Notes on the Cost of Decarbonization

by Tom Bozzo

I took a gander at the Prometheus blog post by Roger Pielke, Jr. [*], mentioned by reader CoRev in yesterday’s guest post. Recall that the core of Pielke’s argument is that if we assume a “fixed technology baseline,” then a lot of “automatic decarbonization” doesn’t happen and the associated cost of reducing CO2 emissions skyrockets. Now, you might ask (as I did), what do the terms in quotes mean?

“Automatic decarbonization” results from autonomous processes by which economies become more energy-efficient and/or carbon-efficient per unit of output. So while the carbon emissions from world final energy use increased roughly 25% from 1990 to 2005, according to the IEA’s Worldwide Trends in Energy Use and Efficiency — from 17 to 21.5 billion tons (Gt) — the world economy expanded by roughly 66% over the same time according to the IMF. Had those emissions simply expanded with the world economy, 2005 emissions would have been some 6.7Gt (30%) greater than they actually were.

Pielke’s “fixed technology baseline” assumes the carbon intensity of the economy will not autonomously decline. In this regard, “fixed technology” is something of a misnomer; it’s more accurately termed a fixed carbon intensity baseline. [Added: Pielke notes in the comments that it’s most accurately termed “fixed energy intensity.” -TB] One argument for it is that there was a latent demand to emit that extra 6.7Gt in 2005, and the actual emissions result involved some net improvements in energy efficiency that are unavailable for additional improvements on the margin. Alternatively, it might be thought of as a variation on “past performance does not guarantee future returns.” Some of the risks along those lines are clear, for instance the Chinese and Indian economies could backslide in carbon intensity with growth of private automobile use that could swamp efficiency improvements in the US and EU.

However, as a practical matter, it’s worth keeping in mind that the recent history involved a fair amount of “automatic decarbonization” despite the bulk of the period being notable for historically cheap fossil fuels. The obvious economic implication is that there were technically feasible fuel efficiency (and by extension decarbonization) improvements that went unimplemented for being too costly at prevailing fuel prices. So the question is less whether, but how large, the autonomous reductions will be. Indeed the IEA’s energy use report totals up a few Gt of emissions reductions that could be obtained currently by propagating current “best practices” throughout the industrial and household sectors.

The fixed carbon intensity baseline raises its own nontrivial questions, namely just where the fossil fuels would come from to increase CO2 emissions by a factor of five over the next 45 years, since the scenario assumes fossil-fuel production is unit elastic with respect to output. The Peak Oil community would surely beg to differ. Saudi Arabia hopes to add a couple percent to world oil production in the next couple years. Iraq, un-CF’ed, might become more of a Saudi Arabia than, well, an Iraq. The problem is that we’d need dozens of new Saudi Arabias, and lots of new Powder River Basins, and so on, to be in a position to emit that much carbon even if for some reason we wanted to. Perhaps not surprisingly, one of the non-flood-related business stories of the week around here concerned a big order for wind-turbine parts destined for 10GW of new wind power generation in China.

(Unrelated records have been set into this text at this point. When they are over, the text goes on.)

First-principles data

According to r2SCAN+D3(BJ), C$_{18}$H$_{18}$Cl$_2$N$_2$O$_2$ (P$\bar{1}$, no. 2) has a longest Cl bond length in the first coordination shell of 1.744 Å.
At the DFT-r2SCAN level, Ba$_2$SnTiO$_6$ (P4/mmm, no. 123) (relaxed from a Pmm2 structure) shows a volume per atom of 13.5 Å^3/atom.
At the DFT-PBEsol level, EuFCl (P4/nmm, no. 129) (under uniaxial strain of +1% in the [001] direction) shows a m$_e$* of 0.99 m0.
According to PBEsol+DMFT, Ta2TiWCo8 (P-4m2) (at 2 GPa) has a highest long-lived on-site d-electron moment in the paramagnetic (PM) phase of 0.322 Bohr magnetons, a maximum equal-time d-shell moment of 1.615 Bohr magnetons and a quasi-particle mass in units of the bare band mass of 1.434.
At the DFT-HSE06 level, Sr$_3$In$_3$Ge$_2$TaO$_{14}$ (P321, no. 150) shows a m$_e$* of 0.42 m0.
At the DFT-HSE06 level, Ba$_4$Zr$_3$O$_{10}$ (I4/mmm, no. 139) (under 4 GPa pressure) shows a calculated minimum direct band gap of 4.923 eV.
According to r2SCAN+D3(BJ), CaCuO$_2$ (P2$_1$/m, no. 11) has a calculated electronic band gap of 0.00 eV. When CaCuO2 (P4/mmm) is measured, the band gap is 1.5 eV.
According to PET-OMat-S (machine-learned potential), Co$_4$In$_3$Sn$_3$ (P2/c, no. 13) has a volume per atom of 17.9 Å^3/atom.
According to DFT-HSE06, Cr$_4$PtPdNi$_2$ (Cmmm, no. 65) (under 10 GPa pressure) has a volume per atom of 11.6 Å^3/atom.
According to optB88-vdW, GaVO4 (C2/m) has a calculated electronic band gap of 2.25 eV.
According to RPA@r2SCAN, YC$_{12}$ (Fm$\bar{3}$m, no. 225) has a formation energy per atom of 2.05 eV per atom.
According to LAK, SrPbMgH$_6$ (P3m1, no. 156) has a m$_e$* of 0.38 m0.
According to DFT-PBEsol, ordered Mg$_{0.2}$Zn$_{0.8}$Se$_{0.8}$Te$_{0.2}$ (Imm2, no. 44) (biaxially strained by -2.4% in the (001) plane) has a volume per atom of 23.7 Å^3/atom.
At the MVS level, 2H-YCuO$_2$ (P6$_3$/mmc, no. 194) (biaxially strained by -2.4% in the (10$\bar{1}$0) plane) (remark: doubtful) shows a harmonic mean of the directional hole effective masses of 1.707 m0.
According to SCAN+rVV10, PbRu2S6 (P-31m) has a volume per atom of 18.5 Å^3/atom.
At the DFT-r2SCAN level, tetragonal TiIr (uniaxially strained by +1.6% along [110], zero transverse strain) shows a mean nearest-neighbor separation of 2.703 Å, a shortest Ti–X distance (X in the first shell) of 2.703 Å and a longest Ti bond length in the first coordination shell of 2.943 Å.
At the DFT-PBEsol level, Ag2CdSnSe2Te2 (C2) (remark: doubtful: the gap is so narrow that the bands may be crossed or inverted) shows a calculated electronic band gap of 0.03 eV.
At the DFT-PBEsol level, Hf2ZrFe4Ge4 (Immm) shows a volume per atom of 14.7 Å^3/atom.
According to DFT-PBEsol, Y$_2$FeAu (P4/mmm, no. 123) (biaxially strained by -0.75% in the (001) plane) (remark: doubtful) has a mean density of states in a window of roughly ±0.2 eV centred on E$_F$ of 0.768 states/eV per atom, a spin polarization near the Fermi level of -6.44 %, a maximum local spin moment of 0.586 Bohr magnetons and an energy difference ΔE with respect to the unstrained lattice of -1.125 meV/atom.
According to DFT-r2SCAN, Pb$_5$SnS$_3$Te$_3$ (P3m1, no. 156) (uniaxially strained by +2.4% along [0001], zero transverse strain) has a m$_e$* of 0.20 m0.
At the PET-OMat-S (machine-learned potential) level, Rb4NaAgLi2Te4 (I-42m) shows an incompressibility of 18 GPa.
According to DFT-PBEsol, Pt3O4 (Pm-3n) (-0.5% uniaxial strain along [001]) (remark: doubtful) has a mean density of states in a window of roughly ±0.4 eV centred on E$_F$ of 0.668 states/eV per atom.
At the r2SCAN+rVV10 level, TiS3 (Cmcm) shows a calculated electronic band gap of 0.39 eV. When TiS3 (P21/m) is measured, the band gap is 1.3 eV.
At the DFT (LDA) level, tetragonal YNbO4 (I41/a) shows a calculated electronic band gap of 3.66 eV. In experiments on YNbO4 (C2/c), the optical gap is 4.3 eV (luminescence excitation spectrum).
Computed values

* TiVC in Cmmm: r2SCAN+SOC (remark: doubtful: it includes the strain energy of another functional's geometry) formation energy -0.7 eV/atom
* PdAuSn in I4mm: OFR2 formation energy -0.3 eV/atom
* TiTaHfRu₃ in P3m1: optB86b-vdW formation energy -0.6 eV/atom
* HfNb₃P₄ in Pm3̄m: r2SCAN-L formation energy -0.8 eV/atom
* Hf₂Ti₂CN₃ in Pmm2: GGA-PBEsol formation energy -1.7 eV/atom
* Fe2AlSi2 in P-3m1: GGA-PBEsol formation energy -0.4 eV/atom
* Mo₂Cr₃Fe in R3̄m: LDA formation energy 0.0 eV/atom
* Al5As2Sb3 in Imm2: LDA (remark: doubtful: it includes the strain energy of another functional's geometry) formation energy -0.2 eV/atom
* NbZr₂TiN₄ in Pmm2: r²SCAN formation energy -1.7 eV/atom
* W₂RuAg in Cmmm: r²SCAN formation energy 0.5 eV/atom
* Al3PAs2 in P63mc: LDA (remark: doubtful: it includes the strain energy of another functional's geometry) formation energy -0.5 eV/atom
* TiNb₂Mo₃ in P4/mmm: HSE (remark: doubtful: it includes the strain energy of another functional's geometry) formation energy -0.1 eV/atom
* Ca2VNi2 in C2/m: LDA (remark: doubtful: it includes the strain energy of another functional's geometry) formation energy 0.1 eV/atom
* NbNi5 in Cmmm: MACE-MPA-0 (machine-learned potential) formation energy -0.2 eV/atom
* VMo₃Cu₄Al₄ in I4mm: GGA-PBEsol formation energy -0.2 eV/atom
* V₄Ni in C2/m: r²SCAN formation energy -0.1 eV/atom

DFT results

Task: estimate the HSE06 hybrid DFT result for a ScCo(110) slab in Pm$\bar{3}$m, cubic (10.9-Å-thick slab).
Answer: largest local magnetic moment (spin contribution) 1.642 μB

Task: estimate the HISS result for the (010) surface plane of CuGeO$_3$ (copper metagermanate) in P2$_1$/c, monoclinic (6.8-Å-thick slab).
Answer: largest local magnetic moment (spin contribution) 0.765 μB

Simulation summary

Formula  Symmetry  Functional  Total energy with respect to the I$\bar{4}$2m-ordered phase [meV atom⁻¹]
Al4AsSb3  Amm2  r2SCAN meta-GGA  13.98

There is also a conceptual problem with Pielke’s costing the entire decarbonization effort from the fixed carbon intensity baseline, at marginal costs of hundreds of dollars per ton. The autonomic emissions reductions are inherently the low-hanging fruit: stuff that pays off for other reasons and has carbon emissions reduction as side-effects costs nothing or less per avoided ton of carbon.

So Pielke’s upper figure of around 13% of world gross product really assumes that sources of CO2 emissions reduction that we know to be essentially free now and moreover are pretty big deals (e.g. efficiency improvements in the household, service, and non-household transportation sectors) actually don’t exist or are costly. You might call it an upper bound, but there are reasons to prefer least upper bounds, and this is not such an example. Is the cost of decarbonization sensitive to the amount of autonomous reduction? Sure. But Pielke’s bigger figures are on their face throwing off more heat than light.

[*] Note that Roger Pielke, Sr., is an atmospheric scientist; Pielke, Jr., is a political scientist.